:: The problem ::
A verbatim copy of the line containing "## Fe2O3 (R-3c, film, transmittance)" and all lines after it, up to and including the final line of the records, is the only acceptable output.

:: Dataset excerpts ::
CeSn₃
Energy gap: 0 eV

Nb₄Sn
Energy gap: 0 eV

SnS0.4Se1.6
Energy gap: 1.41 eV

Ti0.99Sn0.01O2
Energy gap: 3.32 eV

Sn₄Ir
Energy gap: 0 eV

Na₈Sn₂(Ge₂S₆)₂
Energy gap: 2.06 eV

Values from experiment

When Y3Ga5O12 (Ia-3d, cubic) is measured, the density is 5.794 g/cm³.

When Ca5(PO4)3F (P63/m, fluorapatite, specific gravity) is measured, the density is 3.2 g/cm³.

Researchers measured Yb3S4 and found that its density is 6.74 g/cm³.

When U2AlCo2 (P4/mbm, U3Si2 type) is measured, the density is 11.85 g/cm³.

Researchers measured CaZrSi3O9(H2O)2 (calcium catapleiite) and found that its density is 2.77 g/cm³.

When CuCl2 (monoclinic crystals) is measured, the density is 3.4 g/cm³.

When U is measured, the density is 19.13 g/cm³.

Researchers measured Fe (polycrystal, electrolytic iron) and found that its density is 7.9 g/cm³.

When KCl (Fm-3m, sylvite, specific gravity) is measured, the density is 1.99 g/cm³.

When Eu2SiS4 (monoclinic, calculated from X-ray cell) is measured, the density is 4.561 g/cm³.

Researchers measured K2Ca(SO4)2(H2O) (P21/m, syngenite, 293 K) and found that its density is 2.57 g/cm³.

Researchers measured Li2MoTeO6 (P21/c, X-ray density) and found that its density is 4.548 g/cm³.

Reported measurements

GaAs (charge transition 0/+, n-type, isolated or complexed vacancy, for As vacancy) by measurement -> defect level below the conduction band 140 meV
Si (electron trap E(45), n-type, for Ti-H complex) by measurement -> defect level below the conduction band 75 meV
GaP (donor, P site, thermal, extrapolated to infinite dilution, for S) by measurement -> defect level below the conduction band 105 meV
GaAs (donor, on Ga site, for Sn) by measurement -> defect level below the conduction band 5.817 meV
GaAs (zincblende, donor, Ga site, 1s ground state, for Ge) by measurement -> defect level below the conduction band 5.88 meV
GaP (donor, Ga site, low temperature, for Sn) by measurement -> defect level below the conduction band 72 meV
Si (interstitial double donor, singly ionized Mg+ (+/2+), for Mg) by measurement -> defect level below the conduction band 256 meV
SiC (F-43m, film, β, donor, isolated nitrogen, for N) by measurement -> defect level below the conduction band 54 meV
Si (double acceptor, -/2- level, substitutional, assuming capture cross section varies as T^-2, for Cd) by measurement -> defect level below the conduction band 470 meV
Si (D- state, binding of second electron to neutral donor, for P) by measurement -> defect level below the conduction band 1.7 meV
SiC (cubic, donor, C site, Al-doped sample, for N) by measurement -> defect level below the conduction band 53 meV
SiC (6H, k1, k2 sites, thermal activation energy, tentative assignment, for carbon vacancy, 150 to 320 K) by measurement -> defect level below the conduction band 525 meV
Ge (substitutional donor, deeper of two levels, for S, 60 to 160 K) by measurement -> defect level below the conduction band 250 meV
SiC (film, 3C, donor, carbon site, for N) by measurement -> defect level below the conduction band 54 meV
Na2Ga2SiS6 is a wide-gap material with a band gap of 3.93 eV.

What is the band gap of Be3Al2Si6O18? It is 8.9 eV.

For TiSi2, the band gap is zero.

With a band gap of 3.6 eV, Y4S3(Si2O7) is a wide-gap material.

For magnesium telluride (MgTe), E_g = 3.5 eV. Antimony telluride iodide exhibits a band gap of around 1.28 eV. The band gap in GaSe0.32Te0.68 amounts to 1.77 eV. Li2ZrTeO6 possesses a band gap of 4.06 eV.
Forbidden gap
- KNiF₃: 6.2 eV
- KEuGeS₄: 1.71 eV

Reported measurements

AlP (indirect, 298 K) by measurement -> band gap 2.4 eV
AgInSe2 (I-42d, chalcopyrite, direct) by measurement -> band gap 1.24 eV
CsSnCl3 by measurement -> band gap 2.8 eV
ZrS3 (P21/m, ZrSe3 type, indirect, thermomodulation spectroscopy) by measurement -> band gap 2.1 eV
Na4SnSe4 (tetragonal) by measurement -> band gap 2.17 eV
Sb2Te3 (rhombohedral, indirect, 298 K) by measurement -> band gap 0.28 eV
PbSe (direct, at L point, 77 K) by measurement -> band gap 0.17 eV
SnSe by measurement -> band gap 1.0 eV
Ne (solid) by measurement -> band gap 21.3 eV
AgGaTe2 (I-42d, chalcopyrite, direct, 298 K) by measurement -> band gap 1.32 eV
ZnO (probably optical gap) by measurement -> band gap 3.2 eV
GaAs (F-43m, zincblende, direct, 300 K) by measurement -> band gap 1.43 eV
ZnS (P63mc, 2H) by measurement -> band gap 3.89 eV
Si (amorphous, film, hydrogenated (a-Si:H)) by measurement -> band gap 1.7 eV
CoSb3 (skutterudite, approximate) by measurement -> band gap 0.2 eV
ZnSe (F-43m, zincblende, direct, 300 K) by measurement -> band gap 2.68 eV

The valence and conduction bands of dicalcium plumbide (Ca2Pb) are separated by 0.46 eV. Cd0.5Ca0.5O is a semiconductor whose band gap is 2.83 eV. The band gap of Ca5Mg4(VO4)6 is about 2.59 eV. It takes 4.0 eV to lift an electron across the band gap of calcium metatantalate (CaTa2O6). What is the band gap of Ca2FeClO3? It is around 2.19 eV. What is the band gap of calcium hexaboride? It is about 1.0 eV.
Ba2ZnS3 is a wide-gap material whose energy gap is about 3.18 eV. CdS (wurtzite) is a semiconductor with an energy gap of about 2.42 eV. The energy gap of Ti5S is 0 eV, as it is metallic. The energy gap in TlS amounts to around 0.9 eV.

[lab-measured] Fe0.229Ni0.771 (annealed, nominal commercial composition in wt%, 298 K): resistivity = 16 μΩ cm
[lab-measured] CeSb (298 K): resistivity = 177 μΩ cm
[lab-measured] TaB2 (probably sintered sample, 298 K): resistivity = 37 μΩ cm
[lab-measured] Sn (291 K): resistivity = 11 μΩ cm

Band-gap energy
- Ba₂As₂S₅: 2.02 eV
- UAsTe: 0 eV
- InAs0.66P0.34: 0.7 eV
- In0.91Ga0.09As: 0.47 eV
- As0.19P0.81: 0.2 eV
- NaSnAs: 0.65 eV
- RbEr₂AsS₇: 2.42 eV
- In0.82Ga0.18As: 0.54 eV
- EuFe₂As₂: 0 eV
- AsI₃(S₈)₃: 2.31 eV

Laboratory data

[measured] Cd (ideal part, residual resistivity excluded; mean over directions, 273 K): resistivity = 6.73 μΩ cm
[measured] Fe0.65Ni0.35 (Invar, 36% Ni taken as weight percent): resistivity = 90 μΩ cm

| formula | piezoelectric coefficient d36 [pC/N], experimental |
|---|---|
| KH2PO4 | 21 |
| NH4H2PO4 (Z cut 0 degrees, face shear) | 48 |
| KH2PO4 (approximate value, 298 K) | 20 |
| CsH2AsO4 | 123 |
| RbH2PO4 (I-42d, tetragonal (paraelectric, phase III), 298 K) | 27 |
| KH2AsO4 | 19 |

{"formula": "Bi2.14Sr1.77Ca0.92Cu2O8 (Tc 93 K, along b, 125 K)", "source": "experimental", "resistivity [μΩ cm]": 200}
{"formula": "Ag (soft (annealed), approximate, 298 K)", "source": "experimental", "resistivity [μΩ cm]": 1.6}
{"formula": "Fe0.942Si0.058 (3 wt% Si)", "source": "experimental", "resistivity [μΩ cm]": 45}
{"formula": "MnBi (P63/mmc, low-temperature phase, NiAs type, 298 K)", "source": "experimental", "resistivity [μΩ cm]": 55}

Experimental results

Ta (800 K) by measurement -> thermal conductivity 59.4 W/(m K)
AlN (ceramic, 94.8% dense, no additives, sintered 5 GPa 1300 C 50 min) by measurement -> thermal conductivity 55.2 W/(m K)
CaF2 (229 K) by measurement -> thermal conductivity 15.191 W/(m K)
Sb2Te3 (film, co-evaporated film, 298 K) by measurement -> thermal conductivity 1.8 W/(m K)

Researchers measured FeCl3 (298 K) and found that its heat capacity is 96.6 J/(mol K).

Researchers measured Rb (293 K) and found that its heat capacity is 31.5 J/(mol K).

Researchers measured S and found that its heat capacity is 22.5 J/(mol K).

Researchers measured CuSO4(H2O)5 (II) and found that its heat capacity is 280.3 J/(mol K).

Researchers measured HgO and found that its heat capacity is 46.94 J/(mol K).

When UO2Cl2 (298.15 K) is measured, the heat capacity is 107.9 J/(mol K).

When Os (P63/mmc, hcp, at 0 or 20 C, source inconsistent) is measured, the heat capacity is 24.6 J/(mol K).

Researchers measured AgP2 (298.15 K) and found that its heat capacity is 72.6 J/(mol K).

Researchers measured Fe (mean over the temperature range, 296 to 373 K) and found that its heat capacity is 27.15 J/(mol K).

When MnBr2 (298 K) is measured, the heat capacity is 75.31 J/(mol K).

When FeO (298.15 K) is measured, the heat capacity is 49.94 J/(mol K).

Researchers measured SrF2 (polycrystal, cast) and found that its heat capacity is 69.9 J/(mol K).

Researchers measured CaCl2 (293 K) and found that its heat capacity is 76.2 J/(mol K).

Researchers measured KNO2 (298 K) and found that its heat capacity is 107 J/(mol K).

When MnO2 (pyrolusite, 298.15 K) is measured, the heat capacity is 54.02 J/(mol K).

Researchers measured W (mean over 0-100 C, 273 to 373 K) and found that its heat capacity is 25.4 J/(mol K).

## CuIr2S4 (P-1, triclinic charge-ordered low-temperature phase, infrared reflectance)
Lab-measured results
band gap: 0.15 eV

## BaIn2O4 (P21/c, powder, monoclinic, diffuse reflectance)
Lab-measured results
band gap: 2.8 eV

## CuInS2 (I-42d, powder, diffuse reflectance)
Lab-measured results
band gap: 1.39 eV

## CuGa0.35In0.65Te2 (I-42d, optical absorption)
Lab-measured results
band gap: 1.12 eV

## InTe (I4/mcm, polycrystal, optical absorption)
Lab-measured results
band gap: 0.22 eV

## NaOsO3 (Pnma, extrapolated to 0 K, by optical conductivity)
Lab-measured results
band gap: 0.1 eV

## Ba0.25Sr0.75TiO3 (Pm-3m, UV-vis spectrophotometry)
Lab-measured results
band gap: 3.4 eV

## Fe2O3 (R-3c, film, transmittance)
Lab-measured results
band gap: 2.38 eV

## AgGaSe2 (I-42d, polycrystal, photoluminescence: free exciton at 1.813 eV plus a 20 meV binding energy from the literature, 10 K)
Lab-measured results
band gap: 1.83 eV

## BiOBr (P4/nmm, nanostructure, tetragonal layered, UV-visible diffuse reflectance)
Lab-measured results
band gap: 2.87 eV

## Al0.24Ga0.76As (F-43m, photoluminescence)
Lab-measured results
band gap: 1.76 eV

## Co0.6Ni0.4TiO3 (R-3, diffuse reflectance)
Lab-measured results
band gap: 2.26 eV

## Bi2S3 (Pnma, powder, diffuse reflectance, 295 K)
Lab-measured results
band gap: 1.26 eV

## BaZrS3 (Pnma, band-to-band photoluminescence, 295 K)
Lab-measured results
band gap: 1.92 eV

## InGa4N5 (P63mc, 51 nm, band-edge photoluminescence peak)
Lab-measured results
band gap: 2.58 eV

## ScCuS2 (P3m1, powder, diffuse reflection spectroscopy)
Lab-measured results
band gap: 2.05 eV

## HgS (P3221)
Lab-measured results
band gap: 2.0 eV

## Mg0.13Zn0.87O (P63mc, UV-vis transmission, 300 K)
Lab-measured results
band gap: 3.56 eV

## Ge0.99Sn0.01 (Fd-3m, diamond-type random alloy, photovoltage spectroscopy, 82 K)
Lab-measured results
band gap: 0.68 eV

## Sr3Ti2O5F4 (I4/mmm, powder, diffuse reflectance, 295 K)
Lab-measured results
band gap: 3.51 eV

## GaHO2 (Pnma, nanostructure, UV-vis absorption)
Lab-measured results
band gap: 4.9 eV

## LiZnP (F-43m, optical measurement at room temperature)
Lab-measured results
band gap: 2.04 eV

## SnS2 (P-3m1, indirect absorption edge at 5-300 K, 0 K)
Lab-measured results
band gap: 2.34 eV

## AgBr (Fm-3m)
Lab-measured results
band gap: 2.71 eV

:: Response for this exercise ::
## Fe2O3 (R-3c, film, transmittance)
Lab-measured results
band gap: 2.38 eV

## AgGaSe2 (I-42d, polycrystal, photoluminescence: free exciton at 1.813 eV plus a 20 meV binding energy from the literature, 10 K)
Lab-measured results
band gap: 1.83 eV

## BiOBr (P4/nmm, nanostructure, tetragonal layered, UV-visible diffuse reflectance)
Lab-measured results
band gap: 2.87 eV

## Al0.24Ga0.76As (F-43m, photoluminescence)
Lab-measured results
band gap: 1.76 eV

## Co0.6Ni0.4TiO3 (R-3, diffuse reflectance)
Lab-measured results
band gap: 2.26 eV

## Bi2S3 (Pnma, powder, diffuse reflectance, 295 K)
Lab-measured results
band gap: 1.26 eV

## BaZrS3 (Pnma, band-to-band photoluminescence, 295 K)
Lab-measured results
band gap: 1.92 eV

## InGa4N5 (P63mc, 51 nm, band-edge photoluminescence peak)
Lab-measured results
band gap: 2.58 eV

## ScCuS2 (P3m1, powder, diffuse reflection spectroscopy)
Lab-measured results
band gap: 2.05 eV

## HgS (P3221)
Lab-measured results
band gap: 2.0 eV

## Mg0.13Zn0.87O (P63mc, UV-vis transmission, 300 K)
Lab-measured results
band gap: 3.56 eV

## Ge0.99Sn0.01 (Fd-3m, diamond-type random alloy, photovoltage spectroscopy, 82 K)
Lab-measured results
band gap: 0.68 eV

## Sr3Ti2O5F4 (I4/mmm, powder, diffuse reflectance, 295 K)
Lab-measured results
band gap: 3.51 eV

## GaHO2 (Pnma, nanostructure, UV-vis absorption)
Lab-measured results
band gap: 4.9 eV

## LiZnP (F-43m, optical measurement at room temperature)
Lab-measured results
band gap: 2.04 eV

## SnS2 (P-3m1, indirect absorption edge at 5-300 K, 0 K)
Lab-measured results
band gap: 2.34 eV

## AgBr (Fm-3m)
Lab-measured results
band gap: 2.71 eV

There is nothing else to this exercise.